Google has hatched a game-changing plan to speed up internet service across Cuba. The Silicon Valley giant has set up an online technology center in Cuban artist Kcho’s studio in Havana, where it will offer free internet service at speeds nearly 70 times faster than the service now available to the Cuban public.
It seems Google is hopeful that such a center will convince Cubans that they actually can access high-speed Internet, but the government is restricting their access. According to Associated Press, Google has built a studio equipped with dozens of laptops, cellphones, and virtual-reality goggles. The connection at the Kcho studio is provided by Cuba’s state-run telecommunications company over a new fiber-optic connection.

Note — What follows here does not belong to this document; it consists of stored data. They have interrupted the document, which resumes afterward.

Task: estimate the HISS result for the (11-20) surface of CaHgO2 [P63/mmc] (8.9 Å film).
Answer: calculated smallest direct gap 4.366 eV

Q: What does GGA-PBEsol give for a tin atom occupying an aluminum lattice site (8-fold site) in Y3ScAl4 [#123] (1 out of 16)?
A: The density of states within about 0.4 eV of the Fermi level is 0.544 states/eV per atom.

Q: What does r²SCAN give for the (100) surface of ScRu4Sn3 [#139] (11.2 Å thick film)?
A: The density of states within about 0.2 eV of the Fermi level is 0.495 states/eV per atom.

Q: What does SevenNet-0 (machine-learned potential) give for Ca2Mg3Au2Ga [#8]?
A: The shear modulus (Hill average) is 12.73 GPa, the Young's modulus (Hill average) is 35.02 GPa, the Poisson's ratio (Hill average) is 0.375, the longitudinal speed of sound in a polycrystal is 3.395 km/s, the transverse speed of sound in a polycrystal is 1.518 km/s and the elastic Debye temperature is 178.8 K.

Task: estimate the r²SCAN result for the (001) surface of MoNiSi [#62] (10.4 Å thick film).
Answer: mean distance to the nearest neighbour 2.350 Å, distance between the film's outermost nuclei 9.211 Å and shortest distance between two atoms 2.233 Å

Q: What does GGA-PBEsol give for the (001) surface of ScGe3 [#63] (9.5 Å thick film)?
A: The surface energy is 1.21 J/m².

Task: estimate the GGA-PBEsol result for a neutral cadmium antisite on the zinc site in ordered Cd0.75Zn0.25S0.25Te0.75 [#160] (32-atom supercell, elemental reference states).
Answer: defect formation energy 0.04 eV

Task: estimate the PET-OMAD-S (machine-learned potential) result for SrCa8Bi6 [#148] (remark: without LO-TO splitting).
Answer: top optical phonon 202 cm⁻¹

Task: estimate the GGA-PBEsol result for an indium atom occupying a gallium lattice site in ordered Ga0.25Al0.75Sb [#6] (1 out of 4).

As many as 40 people can use the internet service at a time at the studio, which will be open five days a week, from 7 am to midnight. “That’s a drop in the bucket for an island of more than 11 million,” said Sean Goforth, director of research for Nearshore Americas. “Ultimately, [the government-run telecom] ETECSA, and hence the Cuban government, will have to decide to allow expanded internet access.”

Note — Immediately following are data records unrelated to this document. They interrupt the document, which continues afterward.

Na3HI2 (space group P4/mmm)
functional: PBE+D3
computed smallest direct gap: 3.361 eV

Al3As2Sb (space group I-4m2), -0.75% uniaxial strain along [001]
functional: AM05
directionally averaged hole effective mass (harmonic mean): 0.209 m_0
energy difference ΔE with respect to the unstrained lattice: 0.286 meV per atom
uniaxial stress σ (positive in tension): -0.468 GPa

TlGaBi2 (space group P4/mmm)
functional: DFT (PBE)
a: 4.831 Å
c lattice constant: 5.051 Å
calculated density: 9.750 g/cm3
average distance from each atom to its closest neighbor: 3.416 Å

rhombohedral Al<sub>2</sub>NP (space group R3m), -3% isotropic strain within the (0001) plane
functional: DFT-LDA
energy difference ΔE with respect to the unstrained lattice: 17.97 meV per atom
⟨σ<sub>∥</sub>⟩ (tension positive): -5.234 GPa

Li2CuSb (space group F-43m)
functional: r2SCAN meta-GGA
lowest Γ-point phonon frequency excluding acoustic modes (imaginary reported as negative): 127.3 cm^-1

θ-TaN
functional: DFT (PBEsol)
remark: without LO-TO splitting
highest-frequency Γ mode without LO–TO splitting: 554 cm^-1

orthorhombic Ge<sub>7</sub>C (space group Pmn2<sub>1</sub>)
functional: r2SCAN meta-GGA
elastic Debye temperature θ<sub>D</sub>: 398.2 K

cubic Se (space group Pm-3m), (001)-plane biaxial strain: +3.6%, cell clamped out of plane
functional: PBE+SOC
remark: doubtful
average v<sub>F</sub>: 13.17 10⁵ m/s
energy difference ΔE with respect to the unstrained lattice: 28.51 meV per atom

trigonal ordered Ge<sub>0.25</sub>Si<sub>0.75</sub>C (space group P3m1)
functional: GW (G0W0@PBE)
computed smallest direct gap: 3.567 eV

trigonal PbZnS<sub>2</sub> (space group P3m1)
functional: optB88-vdW
average volume per atom: 27.3 Å³ per atom

trigonal BaSr<sub>2</sub>Mn<sub>3</sub>O<sub>9</sub> (space group P-3m1)
functional: PET-OMat-S (machine-learned potential)
remark: not the ground state
average volume per atom: 12.1 Å³ per atom

zincite (ZnO), +3% isotropic strain within the (0001) plane
functional: DFT (PBEsol)
a: 3.328 Å
c lattice constant: 5.043 Å
calculated density: 5.586 g/cm3
average distance from each atom to its closest neighbor: 1.992 Å
shortest O–neighbor distance in the first coordination shell: 1.992 Å
maximum first-shell bond length around oxygen: 1.996 Å
experiment: unstrained ZnO (wurtzite, P63mc): a = 3.24, c = 5.18 Å; unstrained ZnO (zincite, P63mc): density 5.606 g/cm³

monoclinic LuTaO<sub>4</sub> (space group P2/c)
functional: PBE+U
computed band gap: 4.31 eV

Ga2Al3SbAs4 (space group I-4m2)
functional: GFN1-xTB (tight binding)
remark: without LO-TO splitting
highest-frequency Γ mode without LO–TO splitting: 371 cm^-1

tetragonal CoAu<sub>3</sub>AgCd<sub>3</sub> (space group P4mm)
functional: r2SCAN meta-GGA
computed band gap: 0.00 eV

hexagonal Ta<sub>3</sub>Te<sub>4</sub> (space group P6<sub>3</sub>/m)
functional: r2SCAN meta-GGA
average volume per atom: 26.2 Å³ per atom

HfZrO4 (space group Pc)
functional: DFT (PBE)
average volume per atom: 11.5 Å³ per atom

rhombohedral ordered AlP<sub>0.5</sub>As<sub>0.5</sub> (space group R3m), (0001)-plane biaxial strain: +2.4%, cell clamped out of plane
functional: r2SCAN meta-GGA
energy difference ΔE with respect to the unstrained lattice: 15.15 meV per atom
⟨σ<sub>∥</sub>⟩ (tension positive): 4.487 GPa

Na3Ag2Cl5 (space group C2/m), +0.75% uniaxial strain along [001]
functional: DFT (PBE)
average volume per atom: 22.6 Å³ per atom

monoclinic Ga<sub>3</sub>PAsSb (space group Cm)
functional: PET-OMat-S (machine-learned potential)
elastic Debye temperature θ<sub>D</sub>: 313.9 K

monoclinic ordered Ge<sub>0.75</sub>Si<sub>0.25</sub>O<sub>2</sub> (space group C2/m), under +0.75% shear between [100] and [010]
functional: DFT (PBEsol)
directionally averaged hole effective mass (harmonic mean): 1.276 m_0
energy difference ΔE with respect to the unstrained lattice: 0.254 meV per atom
τ: 1.208 GPa

MnP-type IrSi (space group Pnma), at a pressure of 2.5 GPa
functional: MS2
density of states within about 0.2 eV of the Fermi energy: 0.367 states/eV per atom

monoclinic Pb<sub>3</sub>SnTi<sub>2</sub>O<sub>9</sub> (space group Cm), [010] axis strained uniaxially by +0.5%
functional: DFT-LDA
remark: doubtful: the cell may not be fully relaxed
average transverse strain: -0.138 %

trigonal TiTaNb<sub>2</sub>N<sub>4</sub> (space group P3m1)
functional: DFT (PBEsol)
density of states within about 0.2 eV of the Fermi energy: 0.261 states/eV per atom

Goforth is the author of Cuba’s Readiness for ICT Transformation, a 67-page report that analyzes Cuba’s telecommunications infrastructure and the strengths of the island’s IT workforce.
“Yes, Google will offer much faster internet access, but in terms of expanding access, the impact of the current arrangement will be limited to several dozen people at one time — possibly a few hundred in a day,” he said.
In fact, it is this studio where Cuba’s first Wi-Fi hotspot was unveiled. The Cuban government has since set up several Wi-Fi hotspots across the country, particularly in capital Havana. Yet, the socialist island still has one of the world’s lowest rates of internet penetration.
“The hub at the artist studio is a marker that Google has put down that signals the company’s ability to help modernize Cuba’s internet,” said Goforth. “But it also shows the company’s willingness to do so within the parameters established by the Cuban government.”
The artist launched the Wi-Fi hotspot after getting permission from ETECSA. Over the past one year, the telecom firm has rolled out nearly 50 Wi-Fi hotspots across the country.